Revisiting the Target Language Democratisation narrative

We have all been taught the history of English Language Teaching. But what if this history is wrong?

Back in the early days of English Language Teaching, teachers were keen to make all learners speak the Queen’s English and viciously suppressed linguistic diversity. Thus, they perpetuated Imperial rule, long after the Empire had imploded. Then, in the 1980s, Braj Kachru argued that some varieties of English had become established in post-colonial settings, and it was deeply unfair to exclude them from teaching. Adherents of the ‘Standard Language Ideology’, like Randolph Quirk, fought back in defence of that ‘single monochrome standard’ which ‘looked as good in speech as it did in writing’, but Kachru held his ground, and his view eventually prevailed. Then, in 2000, Jennifer Jenkins published The Phonology of English as an International Language, which legitimised ‘foreign’ accents, and introduced a new, even more democratic and even more inclusive way of thinking about English. This means that we can now teach English unencumbered by possible feelings of guilt.

Or so the narrative goes… It is a neat, linear, plausible story, with clearly-defined heroes and villains, and a predictable happy end. It is a narrative found in many accounts of the historical development of ELT, and is often repeated in the English as a Lingua Franca literature. As a matter of fact, and in the interest of full disclosure, it is the story that I narrate in Chapter 2 of my own thesis.

So what’s wrong?

But it would seem that this account, which I will provisionally call the Target Language Democratisation narrative, may not be entirely consistent with the historical record. And this is just a fancy way to say that it could very well be sham.

Earlier today, I was reading The Linguistic Sciences and Language Teaching, a book written by M. A. K. Halliday, Angus McIntosh and Peter Strevens in 1964, and here’s something rather unexpected I came across:

One of the most important changes that took place in the period between 1950 and 1960 was the acceptance that ‘to speak like an Englishman’ was not the obvious and only aim in teaching English to Overseas learners (as far as speaking ability was imparted at all): in this respect British acceptance of variations of accent in English used overseas has run ahead of American views. Although linguistic theory was applied to language teaching by American workers long before it became a widespread practice to do so in Britain, the linguistic consequences of social and political changes, and especially of newly won political independence, have been recognised and accepted by the British while many American language teachers remain troubled but unconvinced. Some American language teachers accept only American forms of English, but in the eyes of the British language-teaching profession one or other of the varieties of English that are growing up may in specific cases be of a kind more appropriate to the local educational systems than any form current in the British Isles. This acceptance is accorded to varieties of English such as those labelled ‘Educated Indian English’, ‘Educated West African English’. (pp. 203–204, emphasis added).

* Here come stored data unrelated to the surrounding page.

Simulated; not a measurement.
{"formula": "CaCo(AsO4)(OH)", "space_group": "P2_12_12_1", "property": "magnetic ground state among collinear orders", "method": {"name": "r²SCAN+U (U = 2.3 eV on Co)", "program": "dft", "known_error": "On oxides and halides with a U in our tests, it told rightly whether a magnet has a net moment or is an antiferromagnet in 158 of 184, missed measured ordered moments by 0.3 μB on average, and gave an order to 10 of 11 that really have none. Its competing phases and elements may have used any of our builds. Put on one zero, their energies agreed within 0.13 meV per atom in nine of ten, but about one magnetic run in fifty ended in another state."}, "notes": ["The moments are spins alone, and a site's is that within a sphere whose radius is about 0.4 of its atom's shortest bond.", "A label such as O1 counts that element's sites, in the structure's order.", "In our tests on oxides, the gap in r²SCAN with a U missed measured ones by 0.5 eV on average, and was about as often too wide as too narrow."], "caution": "Some of these results are doubtful; see the notes after them.", "values": {"magnetic_order": "antiferromagnetic", "kind_of_order_is_decided_in_this_method": true, "net_moment_μB_per_formula_unit": 0.0, "site_moments_μB": {"Co": [2.56, -2.56], "O1": [0.04, -0.04], "O2": [0.04, -0.04]}, "list_of_orders": [{"order": "the ground state's order (spins opposed in none of the Co–Co pairs at 2.97 Å, all at 5.77 Å and half at 5.93 Å)", "energy_meV_per_magnetic_atom": -4.2}, {"order": "spins opposed in half of the Co–Co pairs at 2.97 Å, half at 5.77 Å and 3/4 at 5.93 Å", "energy_meV_per_magnetic_atom": -3.2}, {"order": "spins opposed in all of the Co–Co pairs at 2.97 Å, none at 5.77 Å and none at 5.93 Å", "energy_meV_per_magnetic_atom": -2.4}, {"order": "spins opposed in none of the Co–Co pairs at 2.97 Å, half at 5.77 Å and 1/4 at 5.93 Å", "energy_meV_per_magnetic_atom": -2.1}, {"order": "parallel spins", "energy_meV_per_magnetic_atom": 0}]}, "structure": {"cell": {"a": 5.929, "b": 7.502, "c": 8.976}, "sites": [["Ca", "4a", 0.0235, 0.1299, 0.3296], ["Co", "4a", 0.2445, 0.2586, 0.9938], ["H", "4a", 0.0179, 0.9879, 0.0235], ["As", "4a", 0.0175, 0.6209, 0.821], ["O", "4a", 0.0057, 0.1024, 0.0746], ["O", "4a", 0.0105, 0.9457, 0.5584], ["O", "4a", 0.0921, 0.7894, 0.9362], ["O", "4a", 0.2316, 0.149, 0.7697], ["O", "4a", 0.2423, 0.6019, 0.7049]], "relaxed_in": "r²SCAN+U (U = 2.3 eV on Co)", "starting_structure": "a measured one from the Crystallography Open Database"}, "ground_state": {"method": "r²SCAN+U", "program": "dft", "energy_above_hull_meV_per_atom": 0}, "notes_on_the_results": {"notes": ["By their coarse meshes of k-points, the list's energies can be several meV off.", "Spins are parallel out to 2.97 Å, and opposed in all of the Co–Co pairs at 5.77 Å and in half at 5.93 Å. The spins form alternating (001) layers, 4.5 Å apart.", "This is the lowest state found from 15 collinear starts. The list's distances and energies, per Co, are from rougher runs with fewer k-points, on the structure relaxed from parallel spins. With the full k-points, and relaxed only where that promised a gain, this state lies 4.2 meV per Co below parallel spins. Relaxing this order promised next to no gain, so its structure is the one to which the parallel start relaxed. The list leaves out further states, from −1.6 up.", "The electrons with a U may settle in several states, and this is the lowest that a search found in this cell."]}}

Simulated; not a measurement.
{"formula": "Zn2SiO4", "space_group": "Pnma", "property": "band gap under pressure", "method": {"name": "r²SCAN, from cells of slightly less and more volume with the shape and atoms relaxed, at 0 K", "program": "dft", "known_error": "In our tests of r²SCAN on nine mostly stiff crystals without moments, the gap's dE/d ln V was on average 1.0 eV from the measured one and its dE/dP 7 meV per GPa, though a soft crystal's error per GPa can be many times that."}, "notes": ["The remaining notes are on the crystal's structure and ground state.", "The measured crystal that matches it was made under high pressure, and may be only metastable at normal pressure.", "A real form can lie above another if it is made at high pressure or temperature. DFT can also misrank two forms, as r²SCAN puts rutile above anatase, and hcp Co above bcc.", "The gap in r²SCAN is typically 20 to 30% too narrow, by our tests."], "caution": "The crystal's structure or ground state is in some doubt; see the notes after the results.", "values": {"gap_slope_with_pressure_meV_per_GPa": 29.2, "gap_slope_with_log_volume_eV": -2.53, "least_direct_gap_slope_with_log_volume_eV": -2.53, "hydrostatic_bulk_modulus_GPa": 86.6}, "structure": {"cell": {"a": 10.279, "b": 6.657, "c": 5.064}, "sites": [["Zn", "8d", 0.156, 0.0004, 0.1755], ["Si", "4c", 0.4079, 0.25, 0.1767], ["O", "4c", 0.0606, 0.25, 0.2383], ["O", "4c", 0.3878, 0.25, 0.8567], ["O", "8d", 0.1629, 0.5497, 0.795]], "relaxed_in": "r²SCAN", "starting_structure": "a measured one from the Crystallography Open Database"}, "ground_state": {"method": "r²SCAN", "program": "dft", "energy_above_hull_meV_per_atom": 14, "band_gap_eV": 3.37, "magnetic_order": "none"}, "notes_on_the_results": {"notes": ["With 2% less and more volume (steps of 0.02 in ln V), and the shape and atoms relaxed, the pressure changes by +1.73 and −1.74 GPa, which is a bulk modulus of 86.6 GPa. Each 1% of volume changes a by 0.35%, b by 0.27% and c by 0.38%.", "The r²SCAN gap changes by +47 meV when squeezed and by −54 meV when stretched, so dE/d ln V is −2.53 eV and dE/dP is 29.2 meV per GPa.", "The gap stays direct, so the least direct gap has nearly the same slope.", "The remaining notes are on the crystal's structure and ground state.", "The crystal lies 14 meV per atom above another structure of this formula, a measured one (COD 9007627) in space group R-3."]}, "run_times": {"this_property": ["r²SCAN relaxation in a fixed cell, 6 runs (28 atoms, 108 k-points): from 14 s to 23 s (both of those: 5 steps) on 16 vCPUs, summing to 1.8 min.", "r²SCAN single point with band energies, 3 runs (28 atoms, 36 k-points, bands at 28 k-points): 8 to 11 s each on 16 vCPUs (AMD EPYC), summing to 28 s.", "Together these used 37 vCPU-minutes."]}}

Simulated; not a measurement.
{"formula": "CuNi3Sn2S8", "space_group": "Imm2", "property": "Mössbauer parameters", "of": {"nucleus": "119Sn"}, "method": {"name": "r²SCAN", "program": "dft", "known_error": "In our tests its isomer shifts missed 27 measured ones by 0.12 mm/s on average, and its splittings were typically a quarter off, and too large for tin(II)."}, "notes": ["The parameters are for atoms at rest. Velocities are for the γ ray of 23.87 keV. The splitting has the sign of eQVzz, for the excited level's tabulated quadrupole moment Q of −132 mb (Stone, IAEA, INDC(NDS)-0833, 2021).", "The hyperfine field rests on the calculated magnetic order, leaves out its orbital and dipolar parts, and isn't given as a value. At Sb in Pd₂MnSb it was 15% too large (Phys. Rev. C 13, OSTI 7362589).", "The isomer shift is against CaSnO₃ or SnO₂, from the density at the nucleus by a straight line that is fitted to the measured shifts of 27 sites. How well it ranks similar crystals hasn't been tested.", "Spin–orbit coupling is left out, which can move the gradients at and beside Sn. In our tests it moved some heavy elements' by next to nothing, and Bi's in Bi₂Se₃ by over half.", "The gradients are those of the magnetic state, whose order, uneven filling of the orbitals or slight distortion can give a site a gradient or an asymmetry that the structure's symmetry forbids.", "The remaining notes are on the crystal's structure and ground state.", "Without a U, r²SCAN can turn an insulating sulfide or selenide with moments into a metal, as r²SCAN did GaV₄S₈ in our tests, though most such metals had no gap in HSE06 either.", "r²SCAN can give a metal moments that are too large, or that the real one lacks, and can choose the wrong order."], "caution": "The crystal's structure or ground state is in some doubt; see the notes after the results.", "structure": {"cell": {"a": 7.032, "b": 7.222, "c": 10.03}, "sites": [["Cu", "2a", 0, 0, 0], ["Ni", "2b", 0, 0.5, 0.2766], ["Ni", "4c", 0.2513, 0, 0.3866], ["Sn", "4d", 0, 0.2512, 0.6388], ["S", "4c", 0.246, 0, 0.1492], ["S", "4c", 0.258, 0, 0.6262], ["S", "4d", 0, 0.2261, 0.3853], ["S", "4d", 0, 0.274, 0.8881]], "relaxed_in": "r²SCAN", "starting_structure": "a calculated one from the Materials Project"}, "values": {"sites": {"Sn": {"isomer_shift_mm_per_s": 1.32, "quadrupole_splitting_mm_per_s": 0.32, "Vzz_1e21_V_per_m2": -3.85, "asymmetry": 0.03, "Vzz_axis": "at 16° to its shortest bond (to S)", "contact_hyperfine_field_T": null}}}, "ground_state": {"method": "r²SCAN", "program": "dft", "energy_above_hull_meV_per_atom": 42, "magnetic_order": "ferrimagnetic", "kind_of_order_is_decided_in_this_method": false}, "notes_on_the_results": {"notes": ["At Sn the calculation gives a contact hyperfine field of +6.6 T, counted as positive along the crystal's net spin moment.", "By Löwdin's projections, Sn's valence shell holds 1.20 s and 1.99 p electrons, of which the p orbital along the axis of Vzz holds 0.68 electrons, and the two across it 0.66 each on average. These counts move charge from anions to cations, so they compare only between sites with like neighbours, and to about 0.03 electron. In our tests an imbalance of under 0.2 electron followed the gradient poorly. In a few test crystals an s electron was worth about +3.6 mm/s of shift, and a p electron −0.4.", "The remaining notes are on the crystal's structure and ground state.", "The magnetic order is undecided, since the lowest states are too close to rank with confidence."]}, "run_times": {"this_property": ["r²SCAN single point with electric field gradients, 2 runs (14 atoms, spin-polarised): 73 s (7×7×7 k-mesh) and 2.0 min (9×9×9 k-mesh) on 16 vCPUs (AMD EPYC).", "r²SCAN single point (14 atoms, 384 k-points, spin-polarised): 79 s on 16 vCPUs (AMD EPYC).", "Together these used 72 vCPU-minutes."]}}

If this account is true, it seems that Quirk’s objections notwithstanding, there was already a strong tradition in British ELT of accepting and tolerating diversity in ELT. And this trend began at least 30 years before Braj Kachru wrote about World Englishes. This passage also seems to cast doubt on narratives such as the one found in Phillipson’s (1992) Linguistic Imperialism, that claim that ELT had always been hostile to vernacular varieties of English, and that the ‘centre’ of the English speaking world (the Anglophone West, that is) had always been keen to impose its norms on the ‘periphery’. While a single source cannot constitute proof, the extract above is hard to reconcile with Phillipson’s version of ELT history.

Why should this matter?

These may seem like trivial points, and I will readily concede that they make little substantive difference to actual teaching today. But still, I think that they carry two somewhat important implications which should not be overlooked. Firstly, the discrepancy between the Target Language Democratisation narrative and the account found in this book from the early 1960s calls into question the extent to which canonical versions of ELT history are grounded on historical data. This is a disturbing question, which has also been posed by Richard Smith elsewhere, and one which perhaps needs to be asked more persistently.

Secondly, such discrepancies raise the question of how and why ahistorical accounts of ELT come to be established. As critical professionals, we need to ask ourselves why the nuanced statements made by Halliday, McIntosh and Strevens have failed to register in the history of the profession. I can only speculate that our understandings of the past are always mediated by the perceptions of those who came in prominence more recently, and these perceptions may have been oversimplified in the context of the heated lingua-political debates of the 1980s. If the invectives sometimes found in the English as a Lingua Franca literature are any indication, some of us have been rather too eager to reduce alternative viewpoints to straw-men arguments. This tendency is certainly problematic in the context of scholarly debate, and raising such oversimplified accounts to historical status is even more troublesome.

And what about fixing this mess? To me, it sees that there’s a need to retell the history of our profession — this time drawing on the findings of a rigorous, data-driven research agenda. We need to go back to the original documents, the books and writings of previous times, and we need to record the insights of those people who were involved in shaping the profession as it took its early steps, perhaps as a matter of urgency. There’s lots of work to be done, so if there’s anyone out there looking for a PhD topic, this might be a worthwhile one.